The shift to penny spreads quickly would disadvantage individual investors by possibly crippling trading systems with massive, sudden volume (see below).
Also, I'm quite sure that with penny spreads, in liquid stocks there will be many more levels, but all very thin. At times, execution obligation falls upon firms when a level disappears and the inside "falls on top of them" (along with orders leaning there). With penny spreads, instead of 1/8th and 1/16ths, I believe you'd see entire levels clearing out once a bid dropped one or two $.01/increments.
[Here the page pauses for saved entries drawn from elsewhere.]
Calculations on a (0 0 1) slab of PbTi3O7 (P2_1/m) (terminated by O over O and Ti) with r2SCAN meta-GGA yield an outward displacement of the outermost O atoms relative to the slab centre of -0.23 angstrom.
With r2SCAN+U, we obtain for a (1 1 0) slab of Na2UO2(BO3) (Cmcm) (terminated by O over U) an outward displacement of the outermost O atoms relative to the slab centre of -0.35 angstrom.
With r2SCAN meta-GGA, we obtain for a (1 0 0) slab of ScRh2Al (Fm-3m) (terminated by a half layer of Rh over ScAl) an outward displacement of the outermost Rh atoms relative to the slab centre of -0.26 angstrom.
With r2SCAN meta-GGA, we obtain for a (0 0 1) slab of CaFe2O4-type strontium yttrate (terminated by O over O and Sr) an outward displacement of the outermost O atoms relative to the slab centre of -0.21 angstrom.
With r2SCAN meta-GGA, we obtain for a (1 0 0) slab of gamma-CuTi-type ZrAg (terminated by a half layer of ZrAg over ZrAg) an outward displacement of the outermost Zr atoms relative to the slab centre of -0.22 angstrom and an outward displacement of the outermost Ag atoms relative to the slab centre of -0.09 angstrom.
With r2SCAN meta-GGA, we obtain for a (0 1 0) slab of YMg2Co (P-1) (terminated by Mg over MgCo) an outward displacement of the outermost Mg atoms relative to the slab centre of -0.25 angstrom.
With r2SCAN+rVV10, we obtain for a (1 0 0) slab of Tl6SCl4 (P4/mnc) (terminated by a half layer of Tl2S over Tl) an outward displacement of the outermost Tl atoms relative to the slab centre of -0.04 angstrom and an outward displacement of the outermost S atoms relative to the slab centre of -0.06 angstrom.
Calculations on a (1 0 0) slab of Ca4GeSe5 (I4) (terminated by a half layer of GeSe over CaSe) with r2SCAN+rVV10 yield an outward displacement of the outermost Ge atoms relative to the slab centre of -0.23 angstrom and an outward displacement of the outermost Se atoms relative to the slab centre of 0.01 angstrom.
With r2SCAN+U, we obtain for the (21-30) surface of 2H-BaMnO3 (P63/mmc) (ending in O over O, Ba and O) an outward displacement of the outermost O atoms relative to the slab centre of -0.14 angstrom.
With r2SCAN meta-GGA, we obtain for a (0 0 1) slab of GdAl (Cmcm) (terminated by a half layer of Al over Gd2Al) an outward displacement of the outermost Al atoms relative to the slab centre of -0.24 angstrom.
With r2SCAN meta-GGA, we obtain for a (1 0 0) slab of LaMg4Pd (Pmma) (terminated by a half layer of Mg over Mg and LaMgPd) an outward displacement of the outermost Mg atoms relative to the slab centre of -0.12 angstrom.
With r2SCAN meta-GGA, we obtain for the (101) surface of LaNi2B2C (I4/mmm) (ending in half a plane of La over Ni) an outward displacement of the outermost La atoms relative to the slab centre of -0.15 angstrom.
Calculations on the (10-11) surface of AgScSe2 (P-3m1) (ending in half a plane of Ag over Se) with r2SCAN meta-GGA yield an outward displacement of the outermost Ag atoms relative to the slab centre of -1.44 angstrom.
Calculations on a (10-14) slab of NdAuSb (P6_3/mmc) (terminated by Au over Sb) with r2SCAN meta-GGA yield an outward displacement of the outermost Au atoms relative to the slab centre of -0.61 angstrom.
With r2SCAN meta-GGA, we obtain for a (2 0 -1) slab of Sc2Mn3Ru (C2/m) (terminated by a half layer of Mn over Sc) an outward displacement of the outermost Mn atoms relative to the slab centre of 0.06 angstrom.
With r2SCAN meta-GGA, we obtain for the (111) surface of NdRh3C (Pm-3m) (ending in half a plane of C over NdRh3) an outward displacement of the outermost C atoms relative to the slab centre of -0.42 angstrom.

- Mg4NiO5 (P63/mmc), temperature: 300: Boltzmann equation in PET-OMat, on a structure that the potential relaxed and DFT didn't average lattice thermal conductivity at 300 K from the Boltzmann transport equation with a machine-learned potential 14.01 W m-1 K-1, isotopically pure mean κ_L at 300 K (MLIP, BTE) 15.28 W m-1 K-1, mean relative phonon linewidth at 300 K (BTE, machine-learning potential) 1.20 %, off-diagonal fraction κ_OD/κ_L at 300 K (phonon Boltzmann transport, MLFF) 4.91 %, fraction of the scattering of heat-carrying phonons arising from four-phonon (4ph) processes at 300 K in a Boltzmann transport calculation with a machine learning interatomic potential (MLIP) 10.0 %, Λ_50 at 300 K (phonon BTE, MLIP) 12.0 nm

DFT results

r2SCAN meta-GGA run on InMg2 [Pmmn, No. 59] finished: width of the photon-energy range with hyperbolic dispersion = 0.00 eV, mean imaginary dielectric constant ε₂ due to interband transitions at wavelengths of 800 to 2500 nm = 45
r2SCAN meta-GGA run on C15 Cr2Nb [Fd-3m, No. 227] finished: unscreened plasma energy of the conduction electrons = 4.04 eV, energy of the lowest-lying plasmon = 10.47 eV, αs (opaque sample) = 38 %, daylight transmittance of a 10 nm film = 8 %, mean imaginary dielectric constant ε₂ due to interband transitions at wavelengths of 800 to 2500 nm = 37
r²SCAN+rVV10 run on C9H14Br2N4 [P2_1/m, No. 11] finished: effective mass of electrons at an angle of 2° to the normal of the (100) plane = 3.1 m_0, effective electron mass in the b direction = 5.9 m_0, electron mass 2° off the c-axis = 15 m_0
r2SCAN meta-GGA run on Cl3H6O6Rb3Te [R-3c, No. 167] finished: first-neighbor distance r(H–O) = 0.98 angstrom, first-neighbor distance r(Te–O) = 1.93 angstrom, first-neighbor distance r(H–Cl) = 2.15 angstrom, first-neighbor distance r(Rb–O) = 3.01 angstrom
r²SCAN+U run on As2CuO6 [C2/m, No. 12] finished: magnetization M = 0.00 μ_B/atom
r2SCAN meta-GGA run on AuF6Ir [P-1, No. 2] finished: magnetization M = 0.25 μ_B/atom
r2SCAN meta-GGA run on Cr2HfPt9 [P4/mmm, No. 123] finished: number of electrons in occupied 5d states per Hf atom = 2.9, normalized first moment of the occupied Hf 5d projected density of states about EF = -3.95 eV, number of electrons in occupied 3d states per Cr atom = 4.9, normalized first moment of the occupied Cr 3d projected density of states about EF = -2.04 eV, number of electrons in occupied 5d states per Pt atom = 8.9, normalized first moment of the occupied Pt 5d projected density of states about EF = -3.64 eV
r2SCAN meta-GGA run on C3S6ScTa6 [C2/m, No. 12] finished: first-neighbor distance r(Ta–C) = 2.22 angstrom, first-neighbor distance r(Ta–S) = 2.53 angstrom, first-neighbor distance r(Sc–S) = 2.55 angstrom
r2SCAN meta-GGA run on MgPd6In3 [P21/m] finished: V/N = 16.5 Å^3/atom
r2SCAN meta-GGA run on MnSi3V12 [Pmmm, No. 47] finished: mean V Bader volume = 11.3 Å³, mean Mn Bader volume = 15.6 Å³, mean Si Bader volume = 17.6 Å³
r2SCAN meta-GGA run on L21 Ag2InTm finished: number of electrons in occupied 5d states per Tm atom = 2.3, normalized first moment of the occupied Tm 5d projected density of states about EF = -2.48 eV, number of electrons in occupied 4d states per Ag atom = 9.7, normalized first moment of the occupied Ag 4d projected density of states about EF = -5.37 eV, number of electrons in occupied 5s states per In atom = 1.2, normalized first moment of the occupied In 5s projected density of states about EF = -6.16 eV
r2SCAN meta-GGA run on Ni2Si3Ti [I4/mmm, No. 139] finished: mean imaginary dielectric constant ε₂ due to interband transitions at wavelengths of 800 to 2500 nm = 27
r²SCAN+rVV10 run on C20H40Ag2N2O6S8 [P-1, No. 2] finished: ΔE(VB1–VB2) = 0.06 eV
r2SCAN meta-GGA run on In5PdPtSr [Imm2, No. 44] finished: DOS at EF = 0.28 per eV per atom
r2SCAN meta-GGA run on Al3Pd12V [P4/mmm, No. 123] finished: mean Bader effective charge QB of V = 1.31 e, mean Bader effective charge QB of Pd = -0.54 e, mean Bader effective charge QB of Al = 1.72 e
r2SCAN meta-GGA run on Ni2Zn11 [I-43m] finished: Fermi-level DOS projected onto Ni 3d orbitals (per eV per Ni atom) = 0.14, Fermi-level DOS projected onto Zn 3d orbitals (per eV per Zn atom) = 0.003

First-principles data

DFT-PBEsol gives orthorhombic Fe<sub>2</sub>Pd<sub>5</sub> (space group Immm, #71) a D(E) averaged from about 0.2 eV below to about 0.2 eV above E<sub>F</sub> of 0.686 states/eV per atom, a near-E<sub>F</sub> spin polarization of -43.96 % and a maximum site-projected spin moment of 3.162 μB. DFT-PBEsol gives tetragonal VPt<sub>2</sub>Ge (space group I4/mmm, #139) (lattice parameters set to VNi<sub>2</sub>Ge values) an average distance from each atom to its closest neighbor of 2.525 Å and an average distance from the Pt site to its 12 nearest neighbors of 2.556 Å. revTPSS gives Si4Ge3Sn (space group Pmm2) an atomic volume of 22.9 A^3/atom. r²SCAN+D3(BJ) gives monoclinic C<sub>20</sub>H<sub>28</sub>F<sub>2</sub>O<sub>4</sub> (space group P2<sub>1</sub>/c, #14) (remark: without LO-TO splitting) a highest-frequency Γ mode without LO–TO splitting of 3207 cm⁻¹.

DFT results

Crystal, Theory, Remark, Result
a-Te0.39Se0.35P0.15Ge0.11, r2SCAN+rVV10, a learned potential made the glass, volumetric mass density 4.652 g/cc; Young's modulus 16.4 GPa; average coordination number 2.44; average nearest-neighbor bond length 2.499 angstrom; formation energy 0.00900 eV per atom
amorphous Fe0.32B0.29Co0.29Hf0.1 alloy, r²SCAN, a learned potential made the glass, volumetric mass density 8.869 g/cc; average coordination number 11.9; average nearest-neighbor bond length 2.459 angstrom; formation energy -0.119 eV per atom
Calculated properties

formula, symmetry, method, remark, "energy of mixing ΔE_mix (reference states: K2CdPbO4 and Cs2CdPbO4, both in space group P2/m) [meV atom⁻¹]"
CsKCdPbO4, #10, BLYP, doubtful: it includes the strain energy of another functional's geometry, 35.71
First-principles data

Cu6AlSn in P-6m2 (lattice fixed to that of Cu6InSn) was studied in r²SCAN, where its bulk modulus B equals 96 GPa.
Computed values

crystal	space group	functional	result
HfZr2TiS8	Pmm2	PBE	maximum local spin moment 0.205 μ_B
Fe2CoPt	Pmm2	PBE	heat of formation -0.12 eV per atom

DFT results

Q: What does r²SCAN give for HfTiSbAs (space group P-3m1)?
A: The ρ × λ (worst axis) is 50.0 ×10⁻¹⁶ Ω m².

Q: What does r²SCAN give for CaPt₂Al₃ (space group C2/m)?
A: The density of states at the Fermi level with spin-orbit coupling is 0.40 per eV per atom and the atomization energy per atom with SOC is 4.82 eV atom⁻¹.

DFT results

Calculations on an O atom (bonded to 2 In and 1 Zn; 3.31 Å from the defect) at an O vacancy (charge 0; the missing O was bonded to 2 Ga and 2 Zn; nearest metals Ga at 1.4 Å, Zn at 1.6 Å, Zn at 2.3 Å, Ga at 2.4 Å and Zn at 3.5 Å) in am-InGaZnO₄ with LAK on r²SCAN geometries (remark: such values missed their lab check; a learned potential made the glass) yield a C_Q(¹⁷O) of 3.93 MHz.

The trading and quote volume would increase because, with that many more levels, there would be a lot of jumping ahead/under and pulling of quotes, etc. Here are some numbers for you: I have, sitting right here on my desk, a report done by SRI Consulting stating that nickel increments would cause something like 3.5% more trades and about the same increase in quotes being transmitted. Straight to penny increments, and the increase in share volume would be 9%, with 81% more trades done and 231% more quotes transmitted. In addition, that the equity volume would (if in nickel increments) juice equity options markets by 52% and index options by 50%. To penny increments, and the equity options market volume would increase by 305%, with index options bumping up by 160%. Remembering as we should that large firms hedge eq. options with equities and vice versa, I'm sure that critical brokerage technology is not ready for that.
[W]hy should we care if [dealers'] profits decrease?
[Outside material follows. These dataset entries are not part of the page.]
DFT results

According to hybrid DFT (HSE06), ScPd6Si2 (P-62m) has a calculated E_g of 0.00 eV.

According to DFT-PBEsol, Rb2KAg3Sb2 (R-3m) has a calculated E_g of 1.24 eV.

According to vdW-DF-cx, Mg2PbZnTe4 (Cm) (remark: doubtful: this method may have relaxed the cell to another structure than the given one) has a formation energy of -0.53 eV per atom.

According to HSE06+D3, SbNO2F6 (Cmmm) (at 2 GPa) has an energy at which optical absorption first reaches 10 per micrometre of 6.834 eV, an optical reflectance for 589 nm light of 3.694 %, a refractive index at 589 nm of 1.476, a 589 nm extinction coefficient of 0.000, a refractive index at 193 nm of 1.675 and a 193 nm extinction coefficient of 0.056.

At the SevenNet-l3i5 (machine-learned potential) level, NiGe₄ (P3₁21, no. 152) shows an elastic stiffness constant C44 of 21.95 GPa, a Poisson's ratio (Hill) of 0.395, a polycrystalline P-wave velocity of 4.027 km s⁻¹, a shear sound speed (polycrystalline) of 1.678 km s⁻¹ and an elastic Debye temperature θ_D of 219.8 K.

At the mBEEF level, ordered Al₀.₄Ga₀.₆P₀.₈As₀.₂ (R3m, no. 160) shows a calculated E_g of 2.02 eV.

At the hybrid DFT (HSE06) level, In2Ga3N5 (Cm) shows a volume of 12.9 Å^3/atom.

At the BEEF-vdW level, SnLa₃Mg₂ (Cmmm, no. 65) (-1.2% uniaxial strain parallel to [010]) shows a DOS within ~0.2 eV of E_F of 1.032 states/eV per atom, an energy relative to the unstrained structure of 0.526 meV per atom and a uniaxial stress (tension positive) of -0.423 GPa.

According to DFT (r2SCAN), Ag2In4BiSbSe4 (C222) has a volume of 30.9 Å^3/atom.

At the DFT-PBEsol level, InRuHfSc (P4mm, no. 99) shows a lowest optical-branch frequency at the BZ center (negative for an imaginary mode) of 101.0 cm^-1.

According to DFT-PBEsol, W5Ni (Cmmm) has a lowest optical-branch frequency at the BZ center (negative for an imaginary mode) of 66.16 cm^-1.

According to HLE17, thortveitite (scandium disilicate) (at 10 GPa) has a calculated minimum direct band gap of 5.020 eV.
We ran PBEsol on the (001) surface of cubic AuBiTe (P213) (3.4 Å film) and found that its E_vac − E_VBM is 4.86 eV.
When neutral Hf on the Ta site (site 1 of 2) in monoclinic HfZr3Ta2N6 (Cm) (36-atom cell, from the pure elements) is calculated with PET-OMAD-S (machine-learned potential), the formation enthalpy is -1.16 eV.
We ran PBEsol on the (110) surface of tetragonal Ni2AuCu (P4mm) (3.8 Å film) and found that its specific surface energy is 1.87 J/m^2.
We ran PBEsol on monoclinic Cs2Rh2SeS3 (Cm) and found that its enthalpy of formation is -0.77 eV atom⁻¹.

First-principles data

bare W(110), reaction [C5H7O2]* + MoF6 → F* + [C5H7O2]MoF5* at a full inhibitor layer of acetylacetone (enol) (bound by Hacac → C5H7O2* + ½ H2; 2.7 per nm²), 1.48 nm² cell by r2SCAN+rVV10 (remark: not checked against measurements; from a constrained structure, not a true saddle; its electronic state is in doubt) → ETS relative to the separated reactants -0.52 eV
amorphous In-Ga oxide (In:Ga = 2:1), O atom (bonded to 4 In; to 5 In without the defect; 2.92 Å from the defect) at interstitial H (charge -1; as a hydroxyl; nearest metals In at 2.4 Å, In at 2.6 Å, In at 2.7 Å, In at 2.8 Å and Ga at 3.1 Å) by r²SCAN (remark: not checked against measurements; a learned potential made the glass; metals trap two of the electrons, and in HSE06 such forms are almost never as stable as charge +1; without the cell's charged background, about 0.2 eV higher per unit of positive charge; with the core hole its sign may differ) → O 1s XPS binding energy shift (initial-state approximation) referenced to the mean of all O sites in the defect-free film -0.04 eV, ΔEB(O 1s, initial state) with respect to the same site in the defect-free cell -0.02 eV
Al0.83Sc0.17N in the NaCl (B1) structure containing 12.5% lutetium on the metal sites, zero stress, one Al34Sc8Lu6N48 special quasirandom structure (SQS) by r²SCAN (remark: the same calculation in r2SCAN+rVV10 missed its lab check) → energy relative to the wurtzite phase 240.0 meV per formula unit
dissociative ionization of gaseous TaOF into TaF + O⁺ + 2 e⁻ by electron impact by CCSD(T)//ωB97X-D3(BJ) (remark: not checked against measurements; spin-contaminated) → thermochemical threshold Eth(0 K) 21.33 eV
a Ga dangling bond (backed by two As and one O) with added H near the interface of Al2O3 on Ga-terminated GaAs(001), 0.5 Å into the GaAs from interface 2, the lower cation-terminated (001) face of GaAs against Al2O3 by HSE (remark: one site in one model; a lower structure may be missing; not checked against measurements) → final-minus-initial energy of the passivation reaction, exchanging atoms with molecular H2, at EF = Ev + Eg/2 of GaAs -0.72 eV
an O vacancy near the interface of amorphous HfO2 on amorphous InGaZnO4, 0.7 Å into the amorphous HfO2 from interface 2, total charge +1, reaction: H in the O vacancy → the vacancy + H on a nearby anion by r2SCAN + transition-state theory with a kT/h prefactor (remark: one path at one site in one model; not checked against measurements) → log10 kf (kf in s⁻¹, ZPE-corrected) at 125 °C -10.8, log10 kf (kf in s⁻¹, ZPE-corrected) at 400 °C -0.9, decadic logarithm of the ZPVE-corrected rate constant of the reverse reaction in s⁻¹ at 125 °C 9.5, decadic logarithm of the ZPVE-corrected rate constant of the reverse reaction in s⁻¹ at 400 °C 11.1
Cl2 adsorbed on hydroxylated m-ZrO2(-111), 4.5 bridging OH nm⁻², 0.75 intact molecules per nm² by RPBE-D3//r2SCAN+rVV10 (remark: not checked against measurements; at best metastable, as a reacted form is lower in r2SCAN+rVV10; a bond of the surface opens) → adsorption energy, defined as E(adsorbate/surface) − E(surface) − E(free adsorbate) -0.65 eV
N at an interstitial site of the Σ5 (310)[001] symmetrical tilt boundary in CsCl-structured NiAl, ground-state solute position, one solute per 0.78 nm² of boundary by r²SCAN → distance from the N solute to the nearest Al atom 1.80 Å, distance from the N solute to the nearest Ni atom 2.03 Å, net Bader charge of the N solute -2.16 e, Voronoi atomic volume of segregated N 9.5 Å3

Q: What does optB88-vdW//r2SCAN+rVV10 give for tricarbonyl(2,3-dimethylbutadiene)ruthenium adsorbed on a full inhibitor layer of trimethoxy(propyl)silane (bound by Si(nPr)(OMe)3 + H* → SiC5H13O2* + CH4O; 2.8 per nm²), less one molecule per cell, on amorphous SiO2 with 4.1 OH per nm² (1.45 nm² cell) (remark: not checked against measurements; one patch of a glass that a learned potential made; the slab has a lower form)?
A: The molecular adsorption energy (negative if bound) is -1.18 eV.

Q: What does rev-vdW-DF2//r2SCAN+rVV10 give for pinacolborane adsorbed on bare Ru(0001) surface (1.01 nm² cell) (remark: this method missed its lab check on desorption)?
A: The molecular adsorption energy (negative if bound) is -0.46 eV.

Formula & System & Theory & Remark & log10 of the uptake selectivity for W(110) over AlN (ratio of rates) at 150 °C & log10 of the uptake selectivity for W(110) over AlN (ratio of rates) at 250 °C & log10 of the uptake selectivity for W(110) over AlN (ratio of rates) at 350 °C \\
\hline
bare W(110) versus AlN(0001), with NH2 on three in four of the top Al atoms and NH3 on the rest & initial uptake of tetrakis(dimethylamido)hafnium after the inhibitor bis(dimethylamino)dimethylsilane (100 Pa; a full layer wherever it stays), precursor at 10 Pa & transition-state theory on r²SCAN+rVV10 (no better than guessing on published processes) & this method missed its lab check on sticking probabilities; first steps on ideal surfaces, not a film's selectivity; this approach missed its lab check on selectivity; uptake on W(110) may be too high & -10.6 & -9.0 & -8.0 \\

Dan, you can play the maverick if you like - it's the pop culture of the message boards I've mentioned several times, and I guess it makes people feel empowered (in that they're in some adversarial "struggle", whatever) - but you need dealers. Dan Clark needs a dealer to trade. Dealers don't need you. No, they aren't there at the NEXT level to catch you when you fall, after all, they're trading too. But, at some point, yes, a dealer's capital will slow, reverse, or extend the move.
And, if you are going to say that you can trade via ECN's, so, "who needs the market makers," be mindful that you never know whose orders are on the other side, and it might often surprise you. Anonymity is great for everyone.
If a dealer's profits decrease, they have less and less incentive to put their capital out there. That capital and the order flow that it composes or consumes on either end, is the gasoline of the stock market. But, being a dealer is a business (something most individual investors and traders don't, won't, or can't understand) and, when the margins shrink - just like drive-in movies and the makers of parachute pants - you adjust your business accordingly.
Remember: BUSINESS. Not service!
In the case of the market making firms, it's to call their shots more carefully, commit capital at crucial points, and generally to capitalize upon momentum. With nickel spreads, this business adjustment can be eased into, not only for the dealers - but for you, Dan Clark et al. - who rely (whether you'll admit it or not) on that capital eventually lubricating your trading experience.
Going to $.01 minimum benefits traders and investors.
Uh-huh. Straight to penny spreads and things would change quickly in a way that I don't think you'd like, but which I have no doubt you'd complain about. :)
Luckily, and happily, that's not going to happen...yet. We'll get to penny spreads eventually.